In another word, OfficeControl just display MS Word in web, but not really save the Content of MS Word as a file (.docx or xml)

What do you think about it?

Many thanks in advance.

Best Regards,

Derek

ChrisPaine
Active Contributor
0 Kudos

Hello,

If you pass in an alternatively formatted document when you create the Office Control - populate the document source property with a "template". Then this should "save" the document in the same format.

NB if the user creates a new document and then "saves" it, you have no control over the format that they "save" the document into.

Former Member
0 Kudos

Hello Chris,

Thank you very much!

But how can I "populate the document source property with a 'template'"?

I go to (package) SIOS --> (Dynpro Component) IOS_TEST_HELLOWORLD_MS --> (View) view_helloworld -->

(Layout) OfficeControl,

I can't find there is a property named "document source property" in OfficeControl.

Nor can I find the property "document source property" in class "CL_WD_OFFICE_CONTRO".

Can you give me some advice?

Thanks a lot.

Best Regards,

Derek

ChrisPaine
Active Contributor
0 Kudos

Property dataSource of the UI element:

http://help.sap.com/saphelp_nw70ehp1/helpdata/en/8e/128b41b4b3b55fe10000000a1550b0/frameset.htm

The same one that you receive the "saved" document in.

alternately to complicate things, I wouldn't but just to be more complete, interface IF_IOS_DOCUMENT has a method SET_DOCUMENTURL which allows you to set the document to be loaded into the control.

Former Member
0 Kudos

Hi Chris,

Your advice helps me a lot, thank you.

I upload an XML-Format template Word Doc to server as a MIME Object.

When OfficeControl is started in Web Dynpro, OfficeControl automatically open the XML-Format template.

For the first time, I get the XString-type Context attribute bind to the content of the Word Doc,

then translate it to string, I got the XML-format content, it's great!

### [Requirement]
Using the forum thread on OfficeControl, answer these:
(a) Which method of the interface IF_IOS_DOCUMENT sets the document to be loaded into the control?
(b) In which class did Derek fail to find the "document source property"?
(c) As what kind of object was the XML-Format template Word Doc uploaded to the server?

### [Provided information]
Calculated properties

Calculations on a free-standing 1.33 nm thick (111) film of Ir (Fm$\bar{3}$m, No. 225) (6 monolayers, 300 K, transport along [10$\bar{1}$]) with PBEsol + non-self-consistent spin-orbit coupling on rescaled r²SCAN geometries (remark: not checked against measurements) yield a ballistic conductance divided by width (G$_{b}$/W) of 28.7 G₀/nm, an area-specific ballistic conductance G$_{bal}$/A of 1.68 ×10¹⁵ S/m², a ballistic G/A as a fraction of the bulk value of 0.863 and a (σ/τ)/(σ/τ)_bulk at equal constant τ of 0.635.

--

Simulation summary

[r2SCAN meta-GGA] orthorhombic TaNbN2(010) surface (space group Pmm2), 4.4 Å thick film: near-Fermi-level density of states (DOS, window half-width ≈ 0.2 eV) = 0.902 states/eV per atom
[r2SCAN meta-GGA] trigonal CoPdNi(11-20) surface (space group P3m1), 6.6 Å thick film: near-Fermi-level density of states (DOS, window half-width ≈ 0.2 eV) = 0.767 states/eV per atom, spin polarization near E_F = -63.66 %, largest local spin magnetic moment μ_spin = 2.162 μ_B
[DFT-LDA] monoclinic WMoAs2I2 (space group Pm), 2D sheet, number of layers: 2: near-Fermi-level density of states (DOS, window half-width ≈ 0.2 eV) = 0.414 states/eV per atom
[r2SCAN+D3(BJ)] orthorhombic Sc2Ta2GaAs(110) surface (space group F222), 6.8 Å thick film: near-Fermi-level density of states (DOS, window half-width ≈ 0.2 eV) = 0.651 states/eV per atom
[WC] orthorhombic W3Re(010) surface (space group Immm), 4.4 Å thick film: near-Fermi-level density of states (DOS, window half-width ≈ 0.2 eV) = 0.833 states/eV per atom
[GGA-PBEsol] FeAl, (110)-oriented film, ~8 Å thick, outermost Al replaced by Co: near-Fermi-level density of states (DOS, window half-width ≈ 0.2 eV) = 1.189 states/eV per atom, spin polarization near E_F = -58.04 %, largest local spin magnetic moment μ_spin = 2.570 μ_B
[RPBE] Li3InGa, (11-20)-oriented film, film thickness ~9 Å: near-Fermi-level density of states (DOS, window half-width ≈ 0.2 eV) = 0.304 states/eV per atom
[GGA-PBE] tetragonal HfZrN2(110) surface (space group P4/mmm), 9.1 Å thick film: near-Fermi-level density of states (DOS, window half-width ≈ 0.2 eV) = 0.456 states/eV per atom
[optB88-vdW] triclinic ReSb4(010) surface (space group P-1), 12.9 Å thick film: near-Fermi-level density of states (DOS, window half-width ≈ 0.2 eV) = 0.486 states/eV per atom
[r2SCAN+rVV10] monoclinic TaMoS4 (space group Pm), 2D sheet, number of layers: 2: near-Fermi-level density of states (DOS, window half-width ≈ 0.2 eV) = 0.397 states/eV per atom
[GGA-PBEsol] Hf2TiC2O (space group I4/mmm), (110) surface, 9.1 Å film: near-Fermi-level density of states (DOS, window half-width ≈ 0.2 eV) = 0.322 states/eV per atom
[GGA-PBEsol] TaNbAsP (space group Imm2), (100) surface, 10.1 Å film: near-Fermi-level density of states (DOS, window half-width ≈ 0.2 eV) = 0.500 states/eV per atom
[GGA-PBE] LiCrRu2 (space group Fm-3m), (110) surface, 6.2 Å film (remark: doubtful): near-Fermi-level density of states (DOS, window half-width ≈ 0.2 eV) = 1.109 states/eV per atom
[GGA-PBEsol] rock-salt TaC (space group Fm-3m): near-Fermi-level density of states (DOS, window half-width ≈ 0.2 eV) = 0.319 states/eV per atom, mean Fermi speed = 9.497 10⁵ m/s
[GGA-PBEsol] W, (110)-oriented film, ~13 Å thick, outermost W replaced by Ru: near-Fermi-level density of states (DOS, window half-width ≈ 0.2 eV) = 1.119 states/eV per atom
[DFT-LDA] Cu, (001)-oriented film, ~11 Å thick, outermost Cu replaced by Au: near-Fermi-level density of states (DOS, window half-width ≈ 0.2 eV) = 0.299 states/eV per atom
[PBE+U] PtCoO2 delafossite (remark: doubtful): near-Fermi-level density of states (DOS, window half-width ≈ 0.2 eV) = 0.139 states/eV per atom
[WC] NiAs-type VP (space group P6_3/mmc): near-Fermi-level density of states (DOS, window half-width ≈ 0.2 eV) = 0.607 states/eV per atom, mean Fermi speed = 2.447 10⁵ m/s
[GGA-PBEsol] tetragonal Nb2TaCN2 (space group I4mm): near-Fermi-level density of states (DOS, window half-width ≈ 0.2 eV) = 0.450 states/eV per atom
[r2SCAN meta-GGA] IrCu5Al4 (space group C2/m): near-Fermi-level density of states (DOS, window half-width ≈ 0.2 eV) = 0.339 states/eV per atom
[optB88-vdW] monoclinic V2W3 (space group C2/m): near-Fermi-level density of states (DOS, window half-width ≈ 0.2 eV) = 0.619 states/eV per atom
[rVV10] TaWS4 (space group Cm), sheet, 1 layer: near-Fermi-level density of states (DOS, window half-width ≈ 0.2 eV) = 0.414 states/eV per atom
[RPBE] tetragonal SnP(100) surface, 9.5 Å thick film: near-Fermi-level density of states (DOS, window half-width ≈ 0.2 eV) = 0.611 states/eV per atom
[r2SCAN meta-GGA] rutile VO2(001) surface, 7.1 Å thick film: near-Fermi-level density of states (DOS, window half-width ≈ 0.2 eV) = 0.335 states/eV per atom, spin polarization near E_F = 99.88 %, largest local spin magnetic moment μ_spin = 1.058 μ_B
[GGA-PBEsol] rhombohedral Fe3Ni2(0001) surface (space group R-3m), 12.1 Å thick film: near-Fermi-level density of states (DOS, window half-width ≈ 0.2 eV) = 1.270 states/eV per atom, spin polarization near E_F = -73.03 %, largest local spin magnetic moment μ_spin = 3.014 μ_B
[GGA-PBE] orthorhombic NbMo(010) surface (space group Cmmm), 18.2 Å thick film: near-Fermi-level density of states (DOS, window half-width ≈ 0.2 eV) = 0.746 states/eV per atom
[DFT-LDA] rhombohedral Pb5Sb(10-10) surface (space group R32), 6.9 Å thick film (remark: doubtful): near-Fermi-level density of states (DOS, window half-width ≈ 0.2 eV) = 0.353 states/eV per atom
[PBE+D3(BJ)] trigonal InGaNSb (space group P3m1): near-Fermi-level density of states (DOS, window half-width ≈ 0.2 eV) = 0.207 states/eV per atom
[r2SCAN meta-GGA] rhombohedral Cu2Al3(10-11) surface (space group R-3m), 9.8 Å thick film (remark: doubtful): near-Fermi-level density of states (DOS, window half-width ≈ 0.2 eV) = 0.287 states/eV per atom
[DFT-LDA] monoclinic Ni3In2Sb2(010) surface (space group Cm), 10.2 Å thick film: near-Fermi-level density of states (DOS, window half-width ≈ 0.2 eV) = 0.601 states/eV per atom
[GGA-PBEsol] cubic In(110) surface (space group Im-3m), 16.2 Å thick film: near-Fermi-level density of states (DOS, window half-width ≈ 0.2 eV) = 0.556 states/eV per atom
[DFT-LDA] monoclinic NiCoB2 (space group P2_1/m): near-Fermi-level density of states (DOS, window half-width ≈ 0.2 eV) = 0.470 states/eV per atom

### [Expected answer]
(a) SET_DOCUMENTURL
(b) CL_WD_OFFICE_CONTRO
(c) A MIME Object